SA Bugzilla – Bug 8267
ExtractText.pm
Last modified: 2024-07-12 05:12:57 UTC
Hiya! It looks like there's a bug here: --- a/lib/Mail/SpamAssassin/Plugin/ExtractText.pm 2024-03-29 02:00:00.000000000 +0000 +++ b/lib/Mail/SpamAssassin/Plugin/ExtractText.pm 2024-07-06 21:56:00.788596023 +0100 @@ -601,7 +601,7 @@ sub _extract { push @{$coll->{flags}}, 'ActionURI'; dbg("extracttext: ActionURI: $1"); push @{$coll->{text}}, $text; - push @{$coll->{uris}}, $2; + push @{$coll->{uris}}, $1; } elsif($text =~ /QR-Code\:([^\s]*)/) { # zbarimg(1) prefixes the url with "QR-Code:" string my $qrurl = $1; Note that the regex has a "?:" in the first capturing group: if ($text =~ /<a(?:\s+[^>]+)?\s+href="([^">]*)"/) { So, you just have $1. $2 is undef.
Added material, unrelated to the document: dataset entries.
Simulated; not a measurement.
{"material": "amorphous Ca₆₈Ti₂₀La₁₂", "nominal_atomic_percent": {"Ca": 68.0, "La": 12.0, "Ti": 20.0}, "how_its_cells_were_made": "The learned potential PET-MAD-S 1.6 cooled 6 melts of about 100 atoms (starting temperature 1600 to 1900 K) at 17 to 21 K/ps, with its pressure corrected to DFT's, to 45% of their starting temperature, and then to 300 K in a few ps. VASP, in r²SCAN at one k-point, without spin, then relaxed each glass's atoms and volume at 0 K. So fast a quench leaves more disorder than a real glass has, and the composition may really crystallise or unmix.", "caution": "Some of these results are doubtful; see the notes after them.", "cell": "Number 3 of 5. One cell's values scatter about the glass's.", "atoms_in_the_cell": {"Ca": 68, "La": 12, "Ti": 20}, "structure": {"method": "A learned potential's quench, relaxed in r²SCAN by VASP.", "cubic_cell_side_angstrom": 15.516, "positions_angstrom": {"Ca": [[6.67, 6.86, 14.75], [13.15, 1.52, 13.62], [5.03, 7.28, 6.6], [11.57, 6.92, 10.77], [11.46, 9.96, 8.36], [11.92, 11.62, 5.0], [1.96, 10.59, 12.95], [3.29, 11.63, 6.07], [6.78, 2.55, 14.92], [6.32, 14.32, 0.08], [15.43, 0.08, 0.75], [6.42, 14.19, 6.12], [10.28, 2.66, 11.65], [4.03, 4.42, 12.93], [2.33, 9.17, 9.13], [15.1, 11.7, 0.24], [8.04, 14.7, 12.18], [10.32, 7.92, 14.24], [14.36, 7.27, 7.76], [5.76, 10.54, 8.67], [1.72, 8.18, 5.59], [9.02, 12.45, 2.56], [8.68, 8.25, 2.21], [5.53, 11.88, 3.14], [2.51, 15.51, 6.41], [2.88, 13.18, 0.05], [3.82, 15.23, 3.06], [8.18, 5.52, 11.8], [8.44, 7.13, 8.19], [8.12, 10.29, 5.69], [11.63, 10.78, 12.05], [8.84, 11.67, 14.43], [12.51, 6.47, 1.66], [14.29, 8.48, 14.44], [5.41, 4.99, 9.38], [8.18, 9.36, 11.43], [9.86, 0.41, 15.23], [11.6, 14.45, 11.29], [12.35, 13.38, 14.56], [14.73, 0.02, 9.56], [11.32, 2.48, 4.72], [14.41, 9.09, 3.58], [0.92, 2.48, 12.72], [2.64, 7.59, 15.0], [2.28, 10.1, 2.21], [4.69, 8.0, 11.66], [8.99, 12.56, 9.27], [5.36, 12.0, 12.17], [0.45, 13.08, 3.66], [12.71, 2.77, 1.48], [2.83, 1.95, 9.66], [13.84, 15.15, 5.95], [15.5, 2.9, 7.16], [1.77, 12.81, 9.9], [6.54, 2.15, 11.1], [5.07, 7.91, 3.04], [0.8, 6.32, 11.95], [5.47, 10.22, 15.34], [3.92, 0.03, 12.81], [13.97, 3.73, 10.4], [12.1, 14.64, 2.61], [1.99, 5.47, 8.6], [15.01, 11.3, 7.12], [14.6, 9.36, 10.7], [5.23, 14.44, 9.35], [11.68, 4.66, 7.77], [11.74, 10.35, 1.27], [11.06, 7.53, 5.2]], "La": [[12.93, 5.1, 13.65], [14.26, 5.21, 4.69], [0.49, 2.38, 3.62], [4.25, 4.87, 1.19], [0.2, 14.32, 12.83], [11.21, 1.13, 8.43], [7.85, 0.29, 3.09], [9.93, 4.36, 15.29], [1.56, 6.0, 2.74], [9.99, 14.44, 6.26], [2.94, 2.03, 0.38], [0.08, 4.55, 0.01]], "Ti": [[13.59, 12.47, 9.89], [9.17, 2.71, 1.99], [7.44, 5.94, 4.51], [5.79, 2.75, 2.58], [7.89, 3.25, 4.23], [8.46, 3.3, 8.69], [7.5, 4.86, 1.9], [8.66, 1.97, 6.53], [5.47, 1.94, 5.07], [12.27, 13.26, 8.23], [4.86, 4.68, 4.49], [9.14, 4.72, 6.1], [3.68, 3.11, 6.5], [9.71, 5.06, 3.28], [8.2, 0.47, 8.74], [3.28, 2.9, 3.7], [2.05, 4.81, 5.38], [6.64, 4.08, 6.6], [14.64, 12.14, 12.26], [6.18, 1.86, 7.83]]}}, "density": {"method": "The volume that VASP's r²SCAN gave after the learned potential's quench.", "known_error": "Against 31 measured amorphous metals it was 3% high on average, and its root-mean-square error in a change was 9%.", "g_per_cm3": 2.38}, "resistivity": {"method": "Calculated by the Kubo–Greenwood formula, in r²SCAN without spin, by our plane-wave PAW DFT code, at 500 eV on a shifted 3×3×3 mesh. The formula's delta function is broadened to a half-width of 0.1 eV at 1/e of its height. The conductivity is averaged over the axes. The structure is VASP's relaxed one, with no thermal motion, so the temperature enters only by the Fermi function. Spin–orbit coupling, localisation beyond the cell, and a real sample's impurities, voids and surfaces are left out.", "known_error": "It narrowly missed our bar on 93 measured amorphous metals with under 40% of Mn, Fe and Co. It was about 10% low on average, and the root-mean-square error of the logarithm was 26% (32% among films), against 53% for one constant. By a split made afterwards, the 71 that are based on transition metals give 21% against 28%, with 83% of clearly different pairs in the right order, where our bar is 85%. All ten that measure over 300 µΩ cm came out at 0.4 to 0.7 of that. Only one of the 93 held nitrogen, and none was a boride or phosphide of an early transition metal.", "at_300_k_microohm_cm": 148.0, "at_other_broadenings_microohm_cm": {"0.05 eV": 147.0, "0.2 eV": 150.0, "0.4 eV": 170.0}, "notes_on_the_results": {"cautions": ["Among the checked alloys that were calculated at 100 to 200 µΩ cm, one constant did as well as this method (22%), so a small difference from another such alloy may not be real."]}}, "density_of_states": {"method": "Our sums over the same levels, in r²SCAN without spin, by our plane-wave PAW DFT code, each broadened by exp(−x²/s²) with s = 0.15 eV, and counting both spins.", "known_error": "It wasn't checked against measurements. A measured Sommerfeld coefficient is larger than the bare one, by the electrons' coupling to vibrations and spins.", "at_the_fermi_level_per_ev_and_atom": 1.2}, "notes_on_the_results": {"caution": ["Some or all of this alloy's cells have partly unmixed, into domains about as wide as a cell. So the values can depend on the cell's size, and needn't be a uniform glass's."]}, "run_times": ["r²SCAN ground state and Kubo–Greenwood sums in our DFT code (100 atoms): 365 s on 60 vCPUs (Intel Xeon)."]}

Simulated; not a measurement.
{"formula": "C4H9B5La2O15", "space_group": "Cc", "property": "refractive index and optical absorption", "method": {"name": "r²SCAN+rVV10 by independent particles, moved to HSE06's gap, without excitons, local fields, phonons or spin–orbit coupling", "program": "dft", "known_error": "In our tests on 54 crystals with direct gaps over 1.2 eV, it missed the refractive index measured below the gap by 3% on average, while Abbe numbers were about a quarter too high, and absorption near the edge was often only half the measured."}, "notes": ["r²SCAN+rVV10 misplaces the f levels of La, so the transitions from or to them are unreliable.", "The onsets share the error of HSE06's gap. In our tests on 19 crystals other than halides to which it gave over 6 eV, HSE06 missed the measured gap, mostly an edge of absorption, by 0.65 eV on average, and was usually too narrow.", "The remaining notes are on the crystal's structure and ground state.", "The gap in r²SCAN+rVV10 is typically 20 to 30% too narrow, by our tests."], "values": {"refractive_index_at_long_wavelengths": 1.63, "electronic_permittivity": 2.67, "refractive_index_at_589_nm": 1.65, "refractive_index_at_589_nm_by_polarisation": {"at 32° from a": 1.64, "along b": 1.65, "at 33° from c": 1.65}, "birefringence_at_long_wavelengths": 0.011, "birefringence_at_589_nm": 0.012, "abbe_number": 66, "onset_of_direct_absorption_at_1_per_μm_eV": 6.64, "onset_above_band_gap_eV": 0.07, "onset_of_direct_absorption_at_10_per_μm_eV": 7.23, "direct_absorption_at_589_nm_per_μm": 0, "efficiency_of_an_ideal_solar_cell_0.5_μm_thick_by_direct_absorption_percent": 0.0}, "structure": {"cell": {"a": 10.65, "b": 19.96, "c": 6.47, "beta": 90.55}, "sites": [["La", "4a", 0.0101, 0.0686, 0.0017], ["La", "4a", 0.2372, 0.2667, 0.3321], ["H", "4a", 0.0862, 0.4212, 0.0931], ["H", "4a", 0.148, 0.5009, 0.0214], ["H", "4a", 0.2036, 0.4273, 0.9012], ["H", "4a", 0.2785, 0.051, 0.4773], ["H", "4a", 0.3127, 0.0629, 0.7031], ["H", "4a", 0.3915, 0.1493, 0.5212], ["H", "4a", 0.4648, 0.1692, 1.0671], ["H", "4a", 0.4724, 0.0901, 0.9344], ["H", "4a", 0.4629, 0.0932, 0.2074], ["B", "4a", -0.0004, 0.2584, 0.037], ["B", "4a", 0.0057, 0.1938, 0.6954], ["B", "4a", 0.0297, 0.0966, 0.4577], ["B", "4a", 0.1783, 0.2725, 0.8004], ["B", "4a", 0.4112, 0.2999, 0.8469], ["C", "4a", 0.17, 0.4482, 0.0471], ["C", "4a", 0.2741, 0.4419, 0.2029], ["C", "4a", 0.292, 0.1145, 0.0538], ["C", "4a", 0.4327, 0.1175, 0.0638], ["O", "4a", 0.0032, 0.2458, 0.2559], ["O", "4a", 0.0462, 0.1241, 0.6523], ["O", "4a", 0.0818, 0.0392, 0.3931], ["O", "4a", 0.1129, 0.238, 0.6511], ["O", "4a", 0.1282, 0.2849, 0.9892], ["O", "4a", 0.2419, 0.0684, 0.9475], ["O", "4a", 0.2238, 0.1557, 0.1513], ["O", "4a", 0.2722, 0.3957, 0.3379], ["O", "4a", 0.2912, 0.295, 0.7355], ["O", "4a", 0.3465, 0.068, 0.5637], ["O", "4a", 0.3649, 0.483, 0.1984], ["O", "4a", 0.3983, 0.2875, 0.0673], ["O", "4a", 0.4019, 0.1954, 0.4681], ["O", "4a", 0.4541, 0.3697, 0.817], ["O", "4a", 0.4741, 0.3033, 0.4142]], "relaxed_in": "r²SCAN+rVV10", "starting_structure": "a calculated one from the Materials Project"}, "ground_state": {"method": "r²SCAN+rVV10", "program": "dft", "energy_above_hull_meV_per_atom": 41, "magnetic_order": "none"}, "notes_on_the_results": {"notes": ["Every transition is moved up by 1.42 eV, which makes the least direct gap 6.64 eV, as in HSE06. The band gap in HSE06 is 6.57 eV, and without phonons nothing is absorbed between the two.", "The transition across r²SCAN+rVV10's least direct gap, at Γ, is forbidden or nearly so: its Kane energy 2|p|²/m is under 0.01 eV. The first transition at that point whose mean Kane energy is 1 eV or more lies 1.28 eV higher.", "Some polarisation reaches 1 per μm at 6.64 eV, and at 6.92 eV all of them do, a spread of 0.28 eV. The first polarisation lies at 18° from a and the last at 32° from a, 14° apart. In between, the strongest absorption falls back to 1.1 per μm, at 6.80 eV.", "Up to 14 eV, the mean ε₂, smoothed by 0.1 eV, has peaks of 1.5 at 8.0 eV and 2.9 at 10.4 eV."]}, "run_times": {"this_property": ["HSE06 single point with band energies (70 atoms, 9 k-points, bands at 7 k-points): 3.0 min on 16 vCPUs (Intel Xeon).", "r²SCAN+rVV10 single point with independent-particle optics (70 atoms, 24 k-points, 12-point k-mesh for the optics, 368 bands, k·p interpolation between the k-points): 77 s on 16 vCPUs (Intel Xeon).", "r²SCAN+rVV10 single point with independent-particle optics (70 atoms, 24 k-points, 1 k-point for the optics, 161 empty bands): 83 s on 16 vCPUs (Intel Xeon).", "Together these used 90 vCPU-minutes."]}}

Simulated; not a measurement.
{"formula": "V4OF11", "space_group": "P1", "property": "relaxed structure and formation energy", "method": {"name": "r²SCAN+U (U = 1 eV on V)", "program": "dft", "known_error": "On oxides and halides with a U in our tests, it missed measured formation enthalpies by 0.03 eV per atom and volumes by 1% on average. Its competing phases and elements may have used any of our builds. Put on one zero, their energies agreed within 0.13 meV per atom in nine of ten, but about one magnetic run in fifty ended in another state."}, "notes": ["The hull is built from a list of measured and predicted phases of these elements, in the same method. Most of those were relaxed by a learned potential and then loosely by DFT, which in a few left the potential's cell as it was.", "The energies of the metals with a U, and of O₂, F₂ and Cl₂, each have a shift that is fitted to measured formation enthalpies.", "In our tests on fluorides of Cr and Co, the method favoured the metal's higher valence by about 0.2 eV per metal atom, which bears on the energy above the hull.", "A label such as V1 counts that element's sites, in the structure's order.", "The formation energy is relative to V's fitted energy, O₂'s fitted energy and F₂'s fitted energy.", "In our tests on five chlorides and bromides, the gap in r²SCAN with a U was up to 1.5 eV too narrow. We have tested no fluoride, whose gap may be several eV too narrow.", "r²SCAN+U can choose the wrong magnetic order, or give one to a crystal that really has none."], "caution": "Some of these results are doubtful; see the notes after them.", "values": {"formation_energy_eV_per_atom": -3.117, "energy_above_hull_meV_per_atom": 0, "band_gap_eV": 1.37, "density_g_per_cm3": 3.54, "volume_Å3_per_atom": 12.56, "magnetic_order": "ferromagnetic", "kind_of_order_is_decided_in_this_method": true, "net_moment_μB_per_formula_unit": 7.0, "dimensions_of_bonding": 3, "is_polar": true, "nearest_neighbours_Å": {"V–O": 1.64, "V–F": 1.9}, "neighbours": {"V1": "1 O at 1.64 Å and 5 F at 1.91 to 2.03 Å [VOF₅ octahedron, uneven bonds, angles 82 to 100°]", "V2": "5 F at 1.90 to 2.00 Å and 1 O at 1.93 Å [VF₅O octahedron]", "V3 and V4": "6 F at 1.90 to 1.99 Å [VF₆ octahedron]", "O": "2 V at 1.64 and 1.93 Å (155° apart)", "F1, F2, F3, F4, F5, F6, F7, F8, F9, F10 and F11": "2 V at 1.90 to 2.03 Å (140 to 152° apart)"}, "shortest_distances_of_other_pairs_Å": {"V–V": 3.48}, "lowest_mixture_of_other_formulas": [{"formula": "VF3", "space_group": "R-3c", "share_of_atoms": 0.5, "formation_energy_eV_per_atom": -3.192}, {"formula": "V2OF5", "space_group": "C2", "share_of_atoms": 0.5, "formation_energy_eV_per_atom": -3.04, "structure_is_from": "the Materials Project"}], "energy_above_that_mixture_meV_per_atom": -1}, "structure": {"cell": {"a": 5.091, "b": 5.315, "c": 8.866, "alpha": 73.92, "beta": 90.13, "gamma": 61.97}, "sites": [["V", "1a", 0, 0, 0], ["V", "1a", 0.2309, 0.4731, 0.7569], ["V", "1a", 0.4855, 0.9817, 0.499], ["V", "1a", 0.739, 0.4852, 0.2492], ["O", "1a", 0.1377, 0.2233, 0.9256], ["F", "1a", 0.1796, 0.2208, 0.3182], ["F", "1a", 0.2154, 0.7208, 0.8818], ["F", "1a", 0.2434, 0.2377, 0.6271], ["F", "1a", 0.2955, 0.7344, 0.1842], ["F", "1a", 0.3201, 0.724, 0.5735], ["F", "1a", 0.6537, 0.2205, 0.8275], ["F", "1a", 0.6703, 0.2296, 0.4288], ["F", "1a", 0.7368, 0.7207, 0.376], ["F", "1a", 0.7437, 0.2311, 0.128], ["F", "1a", 0.8066, 0.7365, 0.0716], ["F", "1a", 0.8075, 0.7402, 0.6792]], "relaxed_in": "r²SCAN+U (U = 1 eV on V)", "before_relaxation": {"source": "a calculated one from the Materials Project", "space_group": "P1", "cell": {"a": 5.031, "b": 5.32, "c": 8.82, "alpha": 73.82, "beta": 89.54, "gamma": 61.86}, "sites": [["V", "1a", 0, 0, 0], ["V", "1a", 0.2322, 0.472, 0.7609], ["V", "1a", 0.4862, 0.983, 0.5024], ["V", "1a", 0.7382, 0.4867, 0.2502], ["O", "1a", 0.1486, 0.2256, 0.9239], ["F", "1a", 0.1688, 0.2335, 0.314], ["F", "1a", 0.2299, 0.7195, 0.8818], ["F", "1a", 0.247, 0.2407, 0.6231], ["F", "1a", 0.3007, 0.7352, 0.1887], ["F", "1a", 0.302, 0.737, 0.5729], ["F", "1a", 0.6621, 0.2257, 0.8207], ["F", "1a", 0.6725, 0.2305, 0.437], ["F", "1a", 0.7287, 0.7317, 0.3803], ["F", "1a", 0.7409, 0.2323, 0.1293], ["F", "1a", 0.8058, 0.7441, 0.0684], ["F", "1a", 0.8072, 0.7306, 0.6893]]}}, "notes_on_the_results": {"notes": ["DFT reaches this structure both by itself and after a learned potential has taken the relaxation's first steps. No distortion of lower symmetry was looked for, except any that an order of spins or orbitals brings, so the crystal may be unstable against one.", "Through their 1 O and 5 F, V1 and V2 each share corners with 6 V (V–O/F–V 140 to 155°). Through their 6 F, V3 and V4 each share corners with 6 V (V–F–V 140 to 149°).", "Another structure of this formula, one from the Materials Project in space group C2, is level with the crystal, and has nearly the same volume.", "Occupations of the d shells' natural orbitals, out of 1 for each spin, with U = 1 eV on V: V1, majority 0.98, 0.37 × 2, 0.30, 0.19 and minority 0.28, 0.18, 0.17 × 2, 0.07; V2, majority 0.94 × 2, 0.22, 0.20, 0.14 and minority 0.19, 0.18, 0.09, 0.07 × 2; V3, majority 0.98 × 2, 0.22, 0.17, 0.14 and minority 0.18, 0.16, 0.09, 0.07, 0.06; V4, majority 0.98 × 2, 0.22, 0.17, 0.14 and minority 0.18, 0.16, 0.09, 0.07, 0.06.", "The electrons with a U may settle in several states, and this is the lowest that a search found in this cell.", "Whether the band gap is direct is left open, since the calculated cell is nearly 2 copies of a smaller one, whose bands it folds together."]}, "run_times": {"relaxation_and_ground_state": ["The learned potential PET-OMat, first guess at the structure, which DFT may not use (16 atoms): 13 s on 4 vCPUs (AMD EPYC).", "r²SCAN+U single point, 36 runs (spin-polarised): from 11 s (32 atoms, 16 k-points, light settings) to 2.5 min (32 atoms, 112 k-points) on 16 vCPUs (AMD EPYC), summing to 17 min.", "r²SCAN+U single point, 11 runs (16 atoms, 32 k-points, light settings): from 11 s to 84 s (spin-polarised) on 4 vCPUs, summing to 7.3 min.", "r²SCAN+U search for the lowest filling of the orbitals, 3 runs (16 atoms, spin-polarised, light settings): from 34 s (18 k-points) to 7.8 min (12 k-points) on 4 vCPUs, summing to 12 min.", "r²SCAN+U relaxation, 5 runs (spin-polarised): from 21 s (16 atoms, 32 k-points, 6 steps) to 87 s (16 atoms, 60 k-points, 15 steps) on 16 vCPUs (AMD EPYC), summing to 4.4 min.", "r²SCAN+U single point with band energies, 3 runs (16 atoms, 224 k-points, spin-polarised): from 38 s (bands at 15 k-points) to 46 s (bands at 133 k-points) on 16 vCPUs (AMD EPYC), summing to 2.1 min.", "Together these used 7.6 vCPU-hours."]}}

A side note: You say "This module (ExtractText.pm) uses external tools to extract text from message parts, and then sets the text as the rendered part. **External tool must output plain text**, not HTML or other non-textual result." Though, this code is parsing an html tag for a href attribute... Cheers, jps
Yes, that looks like a bug. Thanks for reporting it. I've committed your patch as r1919159. It should be part of the next release. Regarding the documentation, I think that means that the extracted text will be directly available to body rules without any further processing. So it doesn't parse HTML and remove tags the way it would on a text/html part, for example. Honestly, I don't know why it's only parsing & extracting the first <a> tag and not all of them. It simply adds the URI to metadata that would be available to Bayes and other plugins. I don't know what the original author's intentions were.